== What needs to be done ==
The text dated November 2001 includes a quotation that begins "There's Hawkeye". List every person mentioned by name inside the quotation marks of that passage.

== Text passage ==
November 14, 2001

"Different theological approaches exist in the Church, as shown by the
different religious orders. I couldn't be a Jesuit, for instance. They
lead with their will and expect that their intellect will eventually
follow. Dominicans lead with their intellect and then, if they are of
good will, expect their will will catch up. At the risk of sounding
irreverent, I've got to know why it's true first before obeying."
- Dominican Fr. Hayes
"There's Hawkeye and Trapper John back in Korea. I never did like those
guys. They fancied themselves super-decent and super-tolerant, but
actually had no use for anyone who was not exactly like them. What they
were was super-pleased with themselves. In truth, they were the real
bigots, and phony at that. I always preferred Frank Burns, the stuffy,
unpopular doc, a sincere bigot." -
Walker Percy, The Thanatos Syndrome

"But when he invited me to serve Mass routinely, I refused. I told him
the truth: that since I no longer was sure what I bleieve, didn't think
much about religion, participation in Mass would seem to be deceitful.
He nodded cheerfully, as if he already knew.
'Don't worry,' he said, doing a few isometrics in the hall, pushing
and pulling with his hands. 'It is to be expected. It is only necessary
to wait and to be of good heart. It is not your fault.'
'How is that, Father? I ask him curiously.
'You have been deprived of faith. All of us have. It is part of the
times.'
'Deprived? How do you mean?'
'It is easy enough to demonstrate," he says, shrugging first one
shoulder high, then the other.
'Yes?'
'Sure. Just consider. Even if the truths of religion could be proved to
you one, two, three, it wouldn't make much difference, would it? One
hundred percent of astronomers have discovered that the universe was
created from nothing. The explanation is obvious but it does not avail.
Who can handle it? It does not signify. It is boring to think of.
Ninety-seven percent of astronomers are still atheists. Do you blame
them? They are also boring. The only thing more boring would be if the
ninety-seven percent all converted, right? It follows that there must be
some other force at work, right?" -
Walker Percy, The Thanatos Syndrome


November 07, 2001

Took a micro-trip to OSU last week for their annual booksale and stopped on the way back to my car at the luxuriously-appointed faculty hall, drawn in by the sight of statuary and art. I tried to check out the pieces without giving myself away as a faculty wannabe. I slipped into their private library, checked out the book selection and made my way downstairs to the "Colleagues Bar" where rows and rows of perfectly arranged liquors of every description waited for a faculty member's nod and made me suddenly thirsty.

== Provided records ==
compound	symmetry	system	theory	remark	result	experiment
LaSeO3H	P21/m	lattice fixed to that of LaSeO3F	r2SCAN	-	lowest optical phonon frequency at Γ (imaginary shown as negative) 37.82 cm⁻¹	-
ordered RbLaS0.5Se1.5	P3m1	lattice fixed to that of Cs2La2SSe3	DD-r²SCANH	-	theoretical band-gap energy 3.85 eV	-
MgK2Te2	Ibam	lattice fixed to that of K2CdTe2	HSE06	-	theoretical band-gap energy 3.13 eV	-
Ru3Ir	Imm2	-	r2SCAN	-	average bond length from Ir to its 12 closest atoms 2.684 Å	-
ordered Ga0.75Al0.25N	Amm2	+1.5% strain applied along the [001] axis	SCAN	-	theoretical direct band gap 2.510 eV	Ga0.75Al0.25N (alloy, P63mc): band gap 3.95 eV (film, 106 nm, 300 K, spectroscopic ellipsometry)
MnLaSbO6	P312	(10-10) biaxial strain, ε_∥ = -3%, ε_⊥ = 0	r2SCAN	-	theoretical band-gap energy 2.63 eV	-
LiCd2GaTe4	I-42m	at 6 GPa	PBEsol	without LO-TO splitting	highest optical phonon frequency at Γ 426 cm⁻¹	-
Mo4HfSc	F-43m	at a pressure of 2.5 GPa	PET-OMat-S (machine-learned potential)	without LO-TO splitting	highest optical phonon frequency at Γ 333 cm⁻¹	-
SnCu4Au	F-43m	-	PET-MAD-S 1.6 (machine-learned potential)	-	formation energy 0.04 eV atom⁻¹	-
AlZn2AgTe4	I-42m	at a pressure of 1.5 GPa	r²SCAN+rVV10	-	volume per atom 28.4 Å³/atom	-
Pt2CdSi2	C2/m	lattice fixed to that of MgPt2Si2	r2SCAN	without LO-TO splitting	highest optical phonon frequency at Γ 435 cm⁻¹	-
SnGeTe	P4/nmm	-	MACE-MPA-0 (machine-learned potential)	-	lowest optical phonon frequency at Γ (imaginary shown as negative) 23.18 cm⁻¹	-
HfTiIr6	Fm-3m	-	AM05	doubtful: it includes the strain energy of another functional's geometry	ΔH_mix relative to TiIr3 (Pm-3m) and HfIr3 (Pm-3m) 17.53 meV atom⁻¹	-
10H-silicon carbide	P3m1	-	r2SCAN	-	static dielectric constant κ 9.9	SiC (α, 6H, P63mc): static permittivity 10.2
Li2IBr	I-42d	-	r2SCAN	-	theoretical band-gap energy 5.05 eV	-
YScOSe2	P4/nmm	-	HSE06	-	calculated density 4.961 g cm⁻³; avg. NN distance r_NN 2.426 Å; lattice parameter along the a axis 3.862 Å; length of lattice vector c 13.81 Å; average distance from the Sc site to its 6 nearest neighbors 2.734 Å	-
wurtzite cadmium telluride	P63mc	+3% biaxial strain parallel to (11-20)	r²SCANh+SOC	-	theoretical band-gap energy 1.20 eV	CdTe (P63mc): band gap 1.47 eV (film, UV-Vis absorption)
GeSe2	I4/mcm	on the lattice of PbSe2	SevenNet-l3i5 (machine-learned potential)	without LO-TO splitting	highest optical phonon frequency at Γ 243 cm⁻¹	-
CaGe2O5	P-1	-2% biaxial strain parallel to (100)	HSE06	-	lattice parameter along the a axis 5.492 Å; lattice parameter b 5.409 Å; length of lattice vector c 6.766 Å; calculated density 4.960 g cm⁻³; avg. NN distance r_NN 1.822 Å; d_min(Ge–first shell) 1.736 Å	CaGe2O5 (P-1): c = 6.862 Å (powder X-ray diffraction, on the paper's own axes); unstrained CaGe2O5 (phase not stated): density 4.86 g/cm³
InAg2PdCo	P3m1	+2.4% biaxial strain parallel to (0001)	HSE06	-	magnetic moment per atom 0.43 Bohr magnetons per atom	-
TlLuS2	R-3m	-	PET-OMAD-S (machine-learned potential)	-	Voigt–Reuss–Hill shear modulus 18.29 GPa; E_VRH 48.91 GPa; C11 67.18 GPa; C12 36.47 GPa; C13 40.06 GPa; C33 87.53 GPa	-
FeInF6	P-1	-	MS1	-	magnetic moment per atom 0.00 Bohr magnetons per atom	-
AlKSbH	R3m	(0001) biaxial strain, ε_∥ = +2%, ε_⊥ = 0	r2SCAN	without LO-TO splitting	highest optical phonon frequency at Γ 1602 cm⁻¹	-
ordered Hf0.5Ti0.5B2	Immm	-	MACE-MPA-0 (machine-learned potential)	-	Voigt–Reuss–Hill shear modulus 237.0 GPa; E_VRH 538.5 GPa; Poisson's ratio (Voigt–Reuss–Hill average) 0.136; longitudinal wave velocity of the polycrystalline aggregate 8.390 km/s; polycrystalline shear wave velocity 5.445 km/s; Θ_D (elastic) 844.5 K	-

== Answer box ==
- Hawkeye
- Trapper John
- Frank Burns